Barring a strange message-in-a-bottle covered in distant foreign runes, the first thing encountered was an old ruined tower, crumbling and weathered. Inside, there was a strange figure, squat and heavy, made entirely of rough-hewn sandstone. The crew attempted to talk to this figure, and realized quickly that while this figure was very much alive and extremely talented in molding sand, it was also extremely grumpy and not very talkative. Nobody quite knew what it was, though legends of sand-fairies that grant wishes or curses are well known.
Hanid and Nadeera both spent a while talking to this figure, and Hanid, ever the ambitious member of the crew, made a deal: if he could take a perfect sand sculpture and make it more beautiful through fire and glass, the sandstone-fairy-thing would owe him a wish. If Hanid tried to make this sand sculpture more beautiful but failed, he would owe the sand fairy ten years of servitude. The squat stone creature gave Hanid a small, perfect cube of sandstone, and told him he had a year and a die.

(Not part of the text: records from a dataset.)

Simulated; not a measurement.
{"formula": "Dy2Te5O13", "space_group": "P-1", "property": "Bader charges", "method": {"name": "r²SCAN+rVV10, with Bader's analysis of the density", "program": "our DFT code", "known_error": "In our tests on ten compounds of lanthanides with 4f in the core, our DFT code's charge on the lanthanide was 0.03 to 0.08 e higher than VASP's, and no other element's differed by more."}, "notes": ["Sites are numbered by element in the order of the structure's list, and are given only where an element's atoms differ by 0.05 e or more.", "A Bader charge is not an oxidation state: in a salt it's usually smaller, and in an alloy it also counts how the atoms share the space.", "Our own script averages the atoms' charges, and gives any maximum of the density on a bond between two like atoms of a non-metal or metalloid to those atoms.", "The values leave out spin–orbit coupling.", "The remaining notes are on the crystal's structure and ground state.", "Dy is calculated as trivalent, with its 4f electrons held in the core, so their moment and levels are left out. Its PAW file is pslibrary's, regenerated with an added f projector that was set by agreement with VASP.", "The gap in r²SCAN+rVV10 is usually too narrow, but the 4f levels that are left out, above all Pr's and Tb's, can really lie inside a wide gap, and make the real one narrower still.", "The ground state's values with spin–orbit coupling are our DFT code's without it, plus the changes that VASP finds in r²SCAN, since our DFT code can't add it with our PAW files that hold 4f electrons in the core."], "structure": {"cell": {"a": 6.933, "b": 8.575, "c": 10.477, "alpha": 88.89, "beta": 86.71, "gamma": 74.99}, "sites": [["Dy", "2i", 0.0034, 0.2652, 0.2636], ["Dy", "2i", 0.4474, 0.4721, 0.3205], ["Te", "2i", 0.1237, 0.3464, 0.6071], ["Te", "2i", 0.1556, 0.8056, 0.1354], ["Te", "2i", 0.2743, 0.3944, 0.9815], ["Te", "2i", 0.2916, 0.8811, 0.4708], ["Te", "2i", 0.4321, 0.9039, 0.8038], ["O", "2i", 0.0466, 0.3494, 0.063], ["O", "2i", 0.0595, 0.0175, 0.1915], ["O", "2i", 0.0609, 0.8195, 0.5319], ["O", "2i", 0.0624, 0.2686, 0.7805], ["O", "2i", 0.1217, 0.49, 0.3933], ["O", "2i", 0.2361, 0.4946, 0.6844], ["O", "2i", 0.3113, 0.7338, 0.7911], ["O", "2i", 0.3299, 0.7427, 0.2688], ["O", "2i", 0.3339, 0.2231, 0.2777], ["O", "2i", 0.3353, 0.514, 0.1149], ["O", "2i", 0.3412, 0.9835, 0.6252], ["O", "2i", 0.4606, 0.1928, 0.0175], ["O", "2i", 0.4649, 0.6733, 0.4963]], "relaxed_in": "r²SCAN+rVV10", "starting_structure": "a measured one from the Crystallography Open Database"}, "values": {"mean_charges_e": {"Dy": 2.28, "Te": 2.41, "O": -1.28}, "charges_of_unlike_sites_e": {"Te1": 2.43, "Te2": 2.41, "Te3": 2.38, "Te4": 2.38, "Te5": 2.42, "O1": -1.27, "O2": -1.29, "O3": -1.28, "O4": -1.25, "O5": -1.28, "O6": -1.3, "O7": -1.29, "O8": -1.27, "O9": -1.29, "O10": -1.28, "O11": -1.26, "O12": -1.24, "O13": -1.29}, "mean_basin_volumes_Å3": {"Dy": 13.1, "Te": 17.7, "O": 14.3}}, "ground_state": {"method": "r²SCAN+rVV10", "program": "our DFT code", "energy_above_hull_meV_per_atom": 7, "magnetic_order_without_4f_moments": "none"}, "run_times": {"this_property": ["Our DFT code, r²SCAN+rVV10 single point with Bader charges (40 atoms, 72 k-points): 55 s on 16 vCPUs (AMD EPYC)."]}}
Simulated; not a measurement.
{"formula": "Hf2ZrGeO8", "space_group": "I-42m", "property": "second-order optical susceptibility", "method": {"name": "r²SCAN perturbation theory to third order, for the electrons at low frequency with the ions held", "program": "The DFT code, with our own scripts for the figures over directions", "known_error": "In our tests on 17 crystals with gaps over 1.5 eV in r²SCAN, a main entry was typically 15% from the one measured with infrared light and at worst 3 times it, in NaNO₂, and small entries were far rougher."}, "notes": ["The response has local fields but no excitons, and keeps r²SCAN's own gap, which is about 4.8 eV on its k-mesh, though a mesh can miss the band edges.", "d is half of χ⁽²⁾, in Voigt's notation with x, y and z along a, b and c. Symmetry, and Kleinman's at low frequency, gives the entries that aren't listed, and all change sign in the inverted crystal.", "A powder's d is Kurtz and Perry's root mean square over orientations, which ignores phase matching. The largest d is a size, without its sign.", "Miller's ratio is the powder's d over the cube of the mean linear susceptibility.", "A direction in square brackets is a lattice vector's.", "The values leave out spin–orbit coupling.", "The remaining notes are on the crystal's structure and ground state.", "The gap in r²SCAN is typically 20 to 30% too narrow, by our tests."], "values": {"powder_d_pm_per_V": 2.21, "largest_d_with_pump_and_harmonic_polarised_alike_pm_per_V": 3.02, "light_polarised_for_that_d": "along [221]", "d_pm_per_V": {"d14": 2.62}, "refractive_indices_for_light_polarised": {"across c": 2.171, "along c": 2.099}, "miller_ratio_pm_per_V": 0.047}, "structure": {"cell": {"a": 4.993, "c": 10.47}, "sites": [["Hf", "4d", 0, 0.5, 0.25], ["Zr", "2a", 0, 0, 0], ["Ge", "2b", 0, 0, 0.5], ["O", "8i", 0.1974, 0.1974, 0.1604], ["O", "8i", 0.2137, 0.2137, 0.4108]], "relaxed_in": "r²SCAN", "starting_structure": "a calculated one, made by putting other elements into a structure from the Materials Project or the Crystallography Open Database and relaxing it with the learned potential PET-OMat"}, "ground_state": {"method": "r²SCAN", "program": "dft", "energy_above_hull_meV_per_atom": 11, "magnetic_order": "none"}, "run_times": {"this_property": ["r²SCAN DFPT Raman tensors and χ⁽²⁾ with their ground state (12 atoms, 4×4×4 k-mesh, further k-points of its own for the field's response): 30 s on 16 vCPUs (AMD EPYC)."]}}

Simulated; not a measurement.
{"formula": "KHgScCl6", "space_group": "P-31c", "property": "effective masses", "method": {"name": "r²SCAN+rVV10 without spin–orbit coupling or phonons, as the bare bands' conductivity masses, averaged over each edge's carriers at 300 K", "program": "The DFT code and BoltzTraP2 26.3.1", "known_error": "We have no test on bands as narrow as its holes', whose masses depend strongly on the functional, and whose real carriers often hop as small polarons, while in our tests the electrons' masses of 12 semiconductors were 8% off HSE06's."}, "notes": ["A carrier's mass is the harmonic mean over directions.", "The distance to the next band is the least at one k-point, among the states within 0.1 eV of the edge.", "Spin–orbit coupling on its heavy atoms can change the masses markedly.", "Spin–orbit coupling splits a degenerate valence top, and can make the holes' density-of-states mass lighter.", "Values are capped at 50 mₑ. A heavier mass is only rough, and the interpolation's noise can make it far too light.", "The remaining notes are on the crystal's structure and ground state.", "The gap of a halide in r²SCAN+rVV10 is typically 25 to 35% too narrow, by our tests."], "values": {"electron_mass_mₑ": 1.6, "electron_masses_by_direction_mₑ": {"in the ab plane": 1.1, "along c": "over 50"}, "electron_density_of_states_mass_mₑ": 2.8, "effective_density_of_conduction_states_at_300_K_per_cm3": 1.1e+20, "conduction_bottom_at": "Γ", "distance_to_the_next_conduction_band_eV": 0.0, "hole_mass_mₑ": 9.9, "hole_masses_by_direction_mₑ": {"in the ab plane": 6.8, "along c": "over 50"}, "hole_density_of_states_mass_mₑ": 20, "effective_density_of_valence_states_at_300_K_per_cm3": 2.2e+21, "valence_top_at": "Γ", "distance_to_the_next_valence_band_eV": 0.0}, "structure": {"cell": {"a": 6.732, "c": 13.061}, "sites": [["K", "2b", 0, 0, 0], ["Hg", "2c", "1/3", "2/3", 0.25], ["Sc", "2d", "2/3", "1/3", 0.25], ["Cl", "12i", 0.02, 0.3815, 0.6376]], "relaxed_in": "r²SCAN+rVV10", "starting_structure": "a calculated one from the Alexandria database"}, "ground_state": {"method": "r²SCAN+rVV10", "program": "dft", "energy_above_hull_meV_per_atom": 26, "magnetic_order": "none"}, "notes_on_the_results": {"notes": ["Electrons, whose edge lies at Γ: 1.10 mₑ in the ab plane and 200 along c, with a harmonic mean of 1.64. Their density-of-states mass, with all bands and valleys, is 2.75 mₑ. At the edge's own wavevector, the next band lies 0.01 eV higher. Among the states within 0.1 eV of the edge, that vertical distance falls to zero.", "Holes, whose edge lies at Γ: 6.82 mₑ in the ab plane and 100 along c, with a harmonic mean of 9.89. Their density-of-states mass, with all bands and valleys, is 19.6 mₑ. Two bands meet at the edge, to within 5 meV."]}, "run_times": {"this_property": ["r²SCAN+rVV10 single point with band energies, 4 runs (18 atoms, 32 k-points): from 7 s (bands at 24 k-points) to 82 s (bands at 320 k-points) on 16 vCPUs (Intel Xeon), summing to 2.9 min.", "r²SCAN+rVV10 single point with band energies (18 atoms, 32 k-points, bands at 1 k-point): 30 s on 4 vCPUs (Intel Xeon).", "BoltzTraP2, band interpolation and Boltzmann transport (18 atoms, 8 bands, 72 irreducible k-points): 3 s on 4 vCPUs (AMD EPYC).", "Together these used 48 vCPU-minutes."]}}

After leaving the strange creature and its tower behind, the crew nearly ran afoul of a sandstorm. Sandstorms in kiln sand won't choke or drown like other sandstorms, but will instead heave huge clumps of clay-like sand through the air, whizzing and hurtling like cannonballs. Rather than try to brave this, the crew attempted to instead outrun the sandstorm, sailing as quickly as they could perpendicular to it.
The gamble paid off, and while they suffered heavy winds and were coated in clay and sand, the crew managed to avoid the worst of the storm, reaching the edge of the ruins at the end of the day.
This ran longer than expected, sorry. Hope you enjoy it regardless.